*** Source document ***

Calibration finds your N0 term. For this we need sample data acquired from the site. When available the following section tells neptoon where the data is and what the format is.

Parameter Required Type Example Description
calibrate Yes boolean True Toggle for whether calibration will be done
location No string home_dir/example_data/FSCD001_calibration.csv Location of the calibration data
date_time_format No string "%d.%m.%Y %H:%M" DateTime format of the calibration data

Key Column Names (Calibration)

These values are required if calibrate is set to true in the above section.

Parameter Required Type Example Description
date_time No string "DateTime_utc" Name of the column with DateTime
profile_id No string "Profile_ID" Name of the column with profile ID
sample_depth No string "Profile_Depth_cm" Name of the column with sample depth values
radial_distance_from_sensor No string "Distance_to_CRNS_m" Name of the column with distance of the sample from the sensor (m)
bulk_density_of_sample No string "DryBulkDensity_g_cm3" Name of the column with bulk density of the samples
gravimetric_soil_moisture No string "SoilMoisture_g_g" Name of the column with gravimetric soil moisture values
soil_organic_carbon No string "SoilOrganicCarbon_g_g" Name of the column with soil organic carbon values
lattice_water No string "LatticeWater_g_g" Name of the column with lattice water values

Data Storage

Parameter Required Type Example Description
save_location No string ~/outputs, /data/outputs, or ./output Directory for saving outputs. Accepts absolute, home-relative (~/), or relative paths (resolved against the config file's directory). If blank, outputs go to the current working directory. Can be overridden at run-time with --save-location.
append_timestamp_to_folder_name No boolean True Whether to append a timestamp to the output folder name. Useful when experimenting to avoid overwriting data.

*** End of Source document ***

- _Directions_
Using the neptoon configuration text on calibration and data storage, answer these questions.
(a) Which term does calibration find?
(b) What example column name is given for lattice_water?
(c) Where do outputs go if save_location is blank?

*** Data ***

"mean_absolute_difference_in_changes_between_members_as_percent_of_their_mean_size": 11.8}, "HSE06 against r²SCAN+rVV10": {"on_each_member's_sign": {"agree": 5, "disagree": 0}, "on_each_pair's_order": {"agree": 8, "disagree": 0, "too_close_to_tell": 2}, "mean_difference": -30.6, "mean_absolute_difference_as_percent_of_the_mean_size": 105.5, "mean_absolute_difference_in_changes_between_members_as_percent_of_their_mean_size": 37.4}, "LDA against r²SCAN+rVV10": {"on_each_member's_sign": {"agree": 4, "disagree": 0}, "on_each_pair's_order": {"agree": 6, "disagree": 0}, "mean_difference": -5.75, "mean_absolute_difference_as_percent_of_the_mean_size": 19.5, "mean_absolute_difference_in_changes_between_members_as_percent_of_their_mean_size": 11.8}}}, {"quantity": "the tetragonal (P4₂/nmc) phase's energy over the polar phase's, in meV per formula unit", "methods_and_checks": ["DFT, from structures that the learned potential PET-MAD proposed. Each semilocal functional has its own relaxations, and any other method is a single point on those of r²SCAN+rVV10. The nearest checks against measurements follow, for r²SCAN+rVV10. The tetragonal phase's energy over the monoclinic's at 0 K, against the heats of that change in hot HfO2 and ZrO2: 28% too high on 2 values (mark 30%); the change is 98% off. This missed our marks. Whether the dopants with which one lab found a high remanent polarisation (Y, La, Sr, Ba, Nd, Sm and Er) favour polar over monoclinic HfO2, at 6.25%, more than those with a low one (Al, Ga, In, Mg, Co and Ni): 42 of 42 pairs go the right way. This met our marks. The order within either group wasn't tested. Which way HfO2's phases move with more Y, Sr, Ba, Mg or Ce, against experiment: 5 of 6 go the right way. This met our marks. The wrong one is Mg's."], "members": [{"member": "Si", "note": "No value, as the polar phase relaxed to a structure nearer to the tetragonal phase."}, {"member": "Ce", "note": "Its own record lists a doubt.", "r²SCAN+rVV10": 30.6, "r²SCAN": 33.3, "PBEsol": 25.4, "LDA": 5.3, "HSE06": 34.0}, {"member": "Ti", "note": "Its own record lists a doubt.", "r²SCAN+rVV10": 25.5, "PBEsol": 25.5, "LDA": 28.6, "HSE06": 14.6}, {"member": "Sn", "r²SCAN+rVV10": 44.1, "r²SCAN": 41.9, "PBEsol": 40.4, "LDA": 37.1, "HSE06": 37.1}, {"member": "C", "note": "No value, as the tetragonal phase distorted past our own limits for counting it as that phase."}, {"member": "Te", "note": "Its own record lists a doubt.", "r²SCAN+rVV10": 61.4, "r²SCAN": 53.8, "PBEsol": 55.9, "LDA": 52.2, "HSE06": 56.5}], "agreement": {"margin": 2.0, "all methods": {"on_each_member's_sign": {"agree": 4, "disagree": 0}, "on_each_pair's_order": {"agree": 5, "disagree": 1}}, "PBEsol against r²SCAN+rVV10": {"on_each_member's_sign": {"agree": 4, "disagree": 0}, "on_each_pair's_order": {"agree": 5, "disagree": 0, "too_close_to_tell": 1}, "mean_difference": -3.6, "mean_absolute_difference_as_percent_of_the_mean_size": 8.9, "mean_absolute_difference_in_changes_between_members_as_percent_of_their_mean_size": 14.9}, "LDA against r²SCAN+rVV10": {"on_each_member's_sign": {"agree": 4, "disagree": 0}, "on_each_pair's_order": {"agree": 5, "disagree": 1}, "mean_difference": -9.6, "mean_absolute_difference_as_percent_of_the_mean_size": 27.6, "mean_absolute_difference_in_changes_between_members_as_percent_of_their_mean_size": 72.1}, "HSE06 against r²SCAN+rVV10": {"on_each_member's_sign": {"agree": 4, "disagree": 0}, "on_each_pair's_order": {"agree": 6, "disagree": 0}, "mean_difference": -4.85, "mean_absolute_difference_as_percent_of_the_mean_size": 16.2, "mean_absolute_difference_in_changes_between_members_as_percent_of_their_mean_size": 37.1}, "r²SCAN against r²SCAN+rVV10": {"on_each_member's_sign": {"agree": 3, "disagree": 0}, "on_each_pair's_order": {"agree": 3, "disagree": 0}, "mean_difference": -2.37, "mean_absolute_difference_as_percent_of_the_mean_size": 9.2, "mean_absolute_difference_in_changes_between_members_as_percent_of_their_mean_size": 33.4}}}, {"quantity": "the polar phase's gap, in eV", "methods_and_checks": ["DFT, from structures that the learned potential PET-MAD proposed. Each semilocal functional has its own relaxations, and any other method is a single point on those of r²SCAN+rVV10. The gap counts a defect's level. The nearest checks against measurements follow. The HSE06 gap, against a film of Hf0.5Zr0.5O2: 6% too high on 1 value (mark 10%). This met our marks."], "members": [{"member": "Si", "note": "No value, as the polar phase relaxed to a structure nearer to the tetragonal phase."}, {"member": "Ce", "r²SCAN+rVV10": 2.3, "r²SCAN": 2.26, "PBEsol": 2.02, "LDA": 2.08, "HSE06": 3.87}, {"member": "Ti", "r²SCAN+rVV10": 3.33, "r²SCAN": 3.34, "PBEsol": 2.95, "LDA": 2.97, "HSE06": 4.6}, {"member": "Sn", "r²SCAN+rVV10": 4.29, "r²SCAN": 4.3, "PBEsol": 3.62, "LDA": 3.66, "HSE06": 5.4}, {"member": "C", "note": "The polar phase isn't kept in LDA.", "r²SCAN+rVV10": 3.78, "r²SCAN": 3.83, "PBEsol": 3.3, "HSE06": 4.87}, {"member": "Te", "r²SCAN+rVV10": 3.4, "r²SCAN": 3.44, "PBEsol": 3.04, "LDA": 2.99, "HSE06": 4.26}], "agreement": {"margin": 0.03, "all methods": {"on_each_member's_sign": {"agree": 5, "disagree": 0}, "on_each_pair's_order": {"agree": 9, "disagree": 1}}, "r²SCAN against r²SCAN+rVV10": {"on_each_member's_sign": {"agree": 5, "disagree": 0}, "on_each_pair's_order": {"agree": 10, "disagree": 0}, "mean_difference": 0.014, "mean_absolute_difference_as_percent_of_the_mean_size": 0.9, "mean_absolute_difference_in_changes_between_members_as_percent_of_their_mean_size": 4.7}, "PBEsol against r²SCAN+rVV10": {"on_each_member's_sign": {"agree": 5, "disagree": 0}, "on_each_pair's_order": {"agree": 10, "disagree": 0}, "mean_difference": -0.434, "mean_absolute_difference_as_percent_of_the_mean_size": 12.7, "mean_absolute_difference_in_changes_between_members_as_percent_of_their_mean_size": 20.3}, "HSE06 against r²SCAN+rVV10": {"on_each_member's_sign": {"agree": 5, "disagree": 0}, "on_each_pair's_order": {"agree": 9, "disagree": 1}, "mean_difference": 1.18, "mean_absolute_difference_as_percent_of_the_mean_size": 34.5, "mean_absolute_difference_in_changes_between_members_as_percent_of_their_mean_size": 36.1}, "LDA against r²SCAN+rVV10": {"on_each_member's_sign": {"agree": 4, "disagree": 0}, "on_each_pair's_order": {"agree": 5, "disagree": 0, "too_close_to_tell": 1}, "mean_difference": -0.405, "mean_absolute_difference_as_percent_of_the_mean_size": 12.2, "mean_absolute_difference_in_changes_between_members_as_percent_of_their_mean_size": 21.2}}}, {"quantity": "the barrier to uniform reversal by the tetragonal structure, in meV per formula unit", "methods_and_checks": ["DFT, from structures that the learned potential PET-MAD proposed. Each semilocal functional has its own relaxations, and any other method is a single point on those of r²SCAN+rVV10. Barriers have no measured values. The nearest checks against measurements follow, for r²SCAN+rVV10. The steepest slope of a uniform reversal's energy against its polarisation, on the route where it's least, against the coercive fields along c of (111) HfO2 films with Ce, Y or Zr: 7.7 times as large on 5 values (mark 50%). This missed our marks. Films switch by nuclei and moving walls."], "members": [{"member": "Si", "note": "No value, as the polar phase relaxed to a structure nearer to the tetragonal phase."}, {"member": "Ce", "note": "Its own record lists a doubt.", "r²SCAN+rVV10": 40.6, "r²SCAN": 46.8, "PBEsol": 36.4, "HSE06": 39.5}, {"member": "Ti", "note": "Its own record lists a doubt.", "r²SCAN+rVV10": 51.4, "r²SCAN": 46.7, "PBEsol": 50.3, "LDA": 56.2, "HSE06": 43.6}, {"member": "Sn", "r²SCAN+rVV10": 57.1, "r²SCAN": 56.8, "PBEsol": 52.1, "LDA": 51.4, "HSE06": 55.0}, {"member": "C", "note": "No value, as the reversed state distorted past our own limits for counting it as that phase, or changed its variant."}, {"member": "Te", "r²SCAN+rVV10": 78.1, "r²SCAN": 72.7, "PBEsol": 73.8, "LDA": 74.9, "HSE06": 68.6}], "agreement": {"margin": 2.0, "all methods": {"on_each_member's_sign": {"agree": 4, "disagree": 0}, "on_each_pair's_order": {"agree": 4, "disagree": 1, "too_close_to_tell": 1}}, "r²SCAN against r²SCAN+rVV10": {"on_each_member's_sign": {"agree": 4, "disagree": 0}, "on_each_pair's_order": {"agree": 5, "disagree": 0, "too_close_to_tell": 1}, "mean_difference": -1.05, "mean_absolute_difference_as_percent_of_the_mean_size": 7.3, "mean_absolute_difference_in_changes_between_members_as_percent_of_their_mean_size": 33.2}, "PBEsol against r²SCAN+rVV10": {"on_each_member's_sign": {"agree": 4, "disagree": 0}, "on_each_pair's_order": {"agree": 5, "disagree": 0, "too_close_to_tell": 1}, "mean_difference": -3.65, "mean_absolute_difference_as_percent_of_the_mean_size": 6.4, "mean_absolute_difference_in_changes_between_members_as_percent_of_their_mean_size": 10.0}, "HSE06 against r²SCAN+rVV10": {"on_each_member's_sign": {"agree": 4, "disagree": 0}, "on_each_pair's_order": {"agree": 6, "disagree": 0}, "mean_difference": -5.12, "mean_absolute_difference_as_percent_of_the_mean_size": 9.0, "mean_absolute_difference_in_changes_between_members_as_percent_of_their_mean_size": 26.1}, "LDA against r²SCAN+rVV10": {"on_each_member's_sign": {"agree": 3, "disagree": 0}, "on_each_pair's_order": {"agree": 2, "disagree": 1}, "mean_difference": -1.37, "mean_absolute_difference_as_percent_of_the_mean_size": 7.3, "mean_absolute_difference_in_changes_between_members_as_percent_of_their_mean_size": 39.3}}}, {"quantity": "the barrier to uniform reversal across the cation planes, in meV per formula unit", "methods_and_checks": ["DFT, from structures that the learned potential PET-MAD proposed. Each semilocal functional has its own relaxations, and any other method is a single point on those of r²SCAN+rVV10. Barriers have no measured values. The nearest checks against measurements follow, for r²SCAN+rVV10. The steepest slope of a uniform reversal's energy against its polarisation, on the route where it's least, against the coercive fields along c of (111) HfO2 films with Ce, Y or Zr: 7.7 times as large on 5 values (mark 50%). This missed our marks. Films switch by nuclei and moving walls."], "members": [{"member": "Si", "note": "No value, as the polar phase relaxed to a structure nearer to the tetragonal phase."}, {"member": "Ce", "r²SCAN+rVV10": 144.7, "r²SCAN": 157.0, "PBEsol": 148.8, "LDA": 146.7, "HSE06": 176.1}, {"member": "Ti", "r²SCAN+rVV10": 118.4, "r²SCAN": 131.9, "PBEsol": 119.4, "LDA": 115.9, "HSE06": 146.6}, {"member": "Sn", "r²SCAN+rVV10": 147.0, "r²SCAN": 162.4, "PBEsol": 150.0, "LDA": 144.6, "HSE06": 179.8}, {"member": "C", "note": "No value, as the reversed state distorted past our own limits for counting it as that phase, or changed its variant."}, {"member": "Te", "r²SCAN+rVV10": 168.8, "r²SCAN": 173.4, "PBEsol": 163.4, "LDA": 166.2, "HSE06": 185.2}], "agreement": {"margin": 2.0, "all methods": {"on_each_member's_sign": {"agree": 4, "disagree": 0}, "on_each_pair's_order": {"agree": 5, "disagree": 1}}, "r²SCAN against r²SCAN+rVV10": {"on_each_member's_sign": {"agree": 4, "disagree": 0}, "on_each_pair's_order": {"agree": 6, "disagree": 0}, "mean_difference": 11.5, "mean_absolute_difference_as_percent_of_the_mean_size": 7.9, "mean_absolute_difference_in_changes_between_members_as_percent_of_their_mean_size": 21.9}, "PBEsol against r²SCAN+rVV10": {"on_each_member's_sign": {"agree": 4, "disagree": 0}, "on_each_pair's_order": {"agree": 5, "disagree": 0, "too_close_to_tell": 1}, "mean_difference": 0.675, "mean_absolute_difference_as_percent_of_the_mean_size": 2.3, "mean_absolute_difference_in_changes_between_members_as_percent_of_their_mean_size": 19.9}, "LDA against r²SCAN+rVV10": {"on_each_member's_sign": {"agree": 4, "disagree": 0}, "on_each_pair's_order": {"agree": 5, "disagree": 1}, "mean_difference": -1.38, "mean_absolute_difference_as_percent_of_the_mean_size": 1.6, "mean_absolute_difference_in_changes_between_members_as_percent_of_their_mean_size": 9.1}, "HSE06 against r²SCAN+rVV10": {"on_each_member's_sign": {"agree": 4, "disagree": 0}, "on_each_pair's_order": {"agree": 6, "disagree": 0}, "mean_difference": 27.2, "mean_absolute_difference_as_percent_of_the_mean_size": 18.8, "mean_absolute_difference_in_changes_between_members_as_percent_of_their_mean_size": 34.1}}}, {"quantity": "the barrier on the lowest free path found, in meV per formula unit", "methods_and_checks": ["DFT, from structures that the learned potential PET-MAD proposed. Each semilocal functional has its own relaxations, and any other method is a single point on those of r²SCAN+rVV10. On a free path the rows of atoms needn't reverse in step, so its barrier depends on the cell's size. Barriers have no measured values. The nearest checks against measurements follow, for r²SCAN+rVV10. The steepest slope of a uniform reversal's energy against its polarisation, on the route where it's least, against the coercive fields along c of (111) HfO2 films with Ce, Y or Zr: 7.7 times as large on 5 values (mark 50%). This missed our marks. Films switch by nuclei and moving walls."], "members": [{"member": "Si", "note": "No value, as the polar phase relaxed to a structure nearer to the tetragonal phase."}, {"member": "Ce", "note": "Its own record lists a doubt.", "r²SCAN+rVV10": 37.8, "r²SCAN": 38.8, "PBEsol": 33.8, "LDA": 28.0, "HSE06": 37.6}, {"member": "Ti", "note": "Its own record lists a doubt.", "r²SCAN+rVV10": 31.4, "r²SCAN": 23.6, "PBEsol": 32.3, "LDA": 38.3, "HSE06": 19.2}, {"member": "Sn", "note": "Its own record lists a doubt.", "r²SCAN+rVV10": 47.0, "r²SCAN": 23.3, "PBEsol": 50.8, "LDA": 42.8, "HSE06": 3.4}, {"member": "C", "note": "No value, for a reason that its own record gives."}, {"member": "Te", "r²SCAN+rVV10": 59.2, "r²SCAN": 57.6, "PBEsol": 54.4, "LDA": 58.2, "HSE06": 58.8}], "agreement": {"margin": 2.0, "all 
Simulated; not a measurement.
{"material": "V on ZnSe(001)", "family": "semiconductors under one contact", "design": {"semiconductor": "ZnSe", "face": "(001)", "contact": "V"}, "name": "V on ZnSe(001)", "semiconductor": "ZnSe", "semiconductor_face": "(001)", "contact": "V", "contact_structure": "bcc", "contact_space_group": "Im-3m", "spin": "none, so any magnetic order is left out", "terminating_element": null, "segregated_element": null, "method": "Periodic cells of alternating semiconductor and contact, each with two interfaces and its own orientation of the contact, which takes the strain. The learned potential PET-MAD chose each cell's endings and arrangement. Our DFT code then relaxed all but the semiconductor's middle in r²SCAN (PAW, 480 eV). A barrier joins r²SCAN's Fermi level to the bulk's HSE06 band edges through the electrostatic potential in that middle, with spin–orbit coupling in the valence edge. It and the interface energy are means of the cell's two interfaces. The interface energy is against the bulk semiconductor and the strained contact, whose strain energy is the learned potential's, at the chemical potentials given, which are in the middle of any range that is left free, and against the pure element for any added atoms. That with no reservoir has each cell at the potentials that favour it least, of those that the two crystals allow. A relaxation has settled once its forces are under 0.12 eV/Å and the next step promises under 0.03 eV, or once they are under 0.35 eV/Å and two steps have gained under 0.03 eV.", "check_against_measurements": {"summary": "The calculated electron barriers were compared with 84 published values, for cleanly laid metals and a few silicides on 16 semiconductors, and their difference between two semiconductors under one contact was 0.42 eV off (root mean square), or 0.38 eV without two partly finished cases. Diamond, SiC, GaN and ZnO were then set aside, as their barriers had been 0.6 to 1.2 eV off in separate checks of changing the contact, and on the other eleven it was 0.30 eV off, against 0.58 eV for predicting none, with barriers that were 0.16 eV too low on average, and nearly 0.4 eV on ZnS, ZnTe and CdTe. The difference between two contacts on one III–V crystal was worse than predicting none, and so was that between two nitrides or other such compounds on Si or Ge. On Ge, counting a later comparison, six of the seven contacts that were calculated under 0.35 eV measure 0.49 to 0.60. The ordered alloys, InAs, GaSb, AlSb, AlP, BP, BAs, BeTe, CdSe, the polar faces of CdS, compound contacts on any of these but Si and Ge, hole barriers, interface energies and the effect of changing the face are unchecked.", "properties": {"electron 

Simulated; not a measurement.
{"formula": "Sr4Ag3Ga", "space_group": "Pmm2", "property": "Bader charges", "method": {"name": "r²SCAN, with Bader's analysis of the density", "program": "our DFT code", "known_error": "In our tests on over 100 crystals, our DFT code's and VASP's mean charges of an element differed by 0.01 e in the median, and by about 0.3 e at most, in perchlorates, where our DFT code's match a calculation with all the electrons."}, "notes": ["Sites are numbered by element in the order of the structure's list, and are given only where an element's atoms differ by 0.05 e or more.", "A Bader charge is not an oxidation state: in a salt it's usually smaller, and in an alloy it also counts how the atoms share the space.", "Our own script averages the atoms' charges, and gives any maximum of the density on a bond between two like atoms of a non-metal or metalloid to those atoms.", "Electrons between the atoms, as in an electride, count as an atom's unless the density has a maximum there."], "structure": {"cell": {"a": 4.458, "b": 4.785, "c": 11.817}, "sites": [["Sr", "1a", 0, 0, 0], ["Sr", "1b", 0, 0.5, 0.2785], ["Sr", "1c", 0.5, 0, 0.4979], ["Sr", "1d", 0.5, 0.5, 0.7831], ["Ag", "1a", 0, 0, 0.7065], ["Ag", "1b", 0, 0.5, 0.5719], ["Ag", "1c", 0.5, 0, 0.1975], ["Ga", "1d", 0.5, 0.5, 0.0759]], "relaxed_in": "r²SCAN", "starting_structure": "a calculated one from the Alexandria database"}, "values": {"mean_charges_e": {"Sr": 1.28, "Ag": -1.28, "Ga": -1.26}, "charges_of_unlike_sites_e": {"Ag1": -1.24, "Ag2": -1.27, "Ag3": -1.34}, "mean_basin_volumes_Å3": {"Sr": 23.6, "Ag": 39.6, "Ga": 39.0}}, "ground_state": {"method": "r²SCAN", "program": "our DFT code", "energy_above_hull_meV_per_atom": 30, "magnetic_order": "none"}, "run_times": {"this_property": ["Our DFT code, r²SCAN single point with Bader charges (8 atoms, 336 k-points, spin-polarised): 68 s on 16 vCPUs (AMD EPYC)."]}}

*** End of Data ***

- _Response area_
(a) The N0 term.
(b) "LatticeWater_g_g"
(c) To the current working directory.